Monday, May 12, 2014

The absolutes of Wreck-It Ralph

Wreck-It-Ralph is a film about division:
The Have and Have Nots.
Good and Evil
Heroes (and glitches) and villains.
The bourgeois and the proletariat.

The Nicelanders live off Wreck-It Ralph's misery as the villain and Fix-it Felix's fame as the hero in a rigged game. I nickname it the Programmer's Joke. Shintoist feelings that everything has a spirit definitely are present in this Toy Story for video games story.
Groupthink and just wanting to fit in is a key theme in this film and maybe even most Pixar films, influenced by the American Dream. Wreck-It Ralph is this film's Buzz Lightyear, becoming his own Neo/Morpheus and decide to take the hero pill instead of the villain pill: he starts his own journey into finding his own path, like that of a Joseph Campbell hero, instead of what his programmer, God, etc told him to do.

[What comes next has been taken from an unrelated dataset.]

1. ScInGaAlS₆ in R3: PW91 (remark: doubtful: it includes the strain energy of another functional's geometry) formation energy per atom -1.06 eV per atom
2. Cs₂TiF₆ in P3̄m1: WC (remark: doubtful: it includes the strain energy of another functional's geometry) formation energy per atom -3.28 eV per atom
3. InScGa₂O₆ in R3: PBE (remark: doubtful: it includes the strain energy of another functional's geometry) formation energy per atom -2.13 eV per atom
4. AgAsO₂ in C2: r²SCAN (remark: doubtful: it includes the strain energy of another functional's geometry) formation energy per atom -0.91 eV per atom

To reference the possible coincidences in the film, allow me to list the similarities between the division of class in the film with the real world:
Some worlds have been dubbed homeless after major destruction of a world. Heck, Vanellope and Ralph both live in trash.
The Heroes of Hero's Duty can't fight a war they truly win, constantly stuck in the motions, like us humans, still winning medals along the way.
King Candy runs a backwards dictatorship attempting remove people different than him, fittingly a young girl who is a glitch instead of an old man.

Minor issues I have this is of course, Disney being a contemporary product can't say anything bad about the United States, although I'm assuming it'd be changed in international versions to make money, the rampant product placement that is used for humans, arcades and also video game characters to survive.
President of the United States makes Penelope good?
If you would light the cherry bomb on this theory, this would be a great place to start!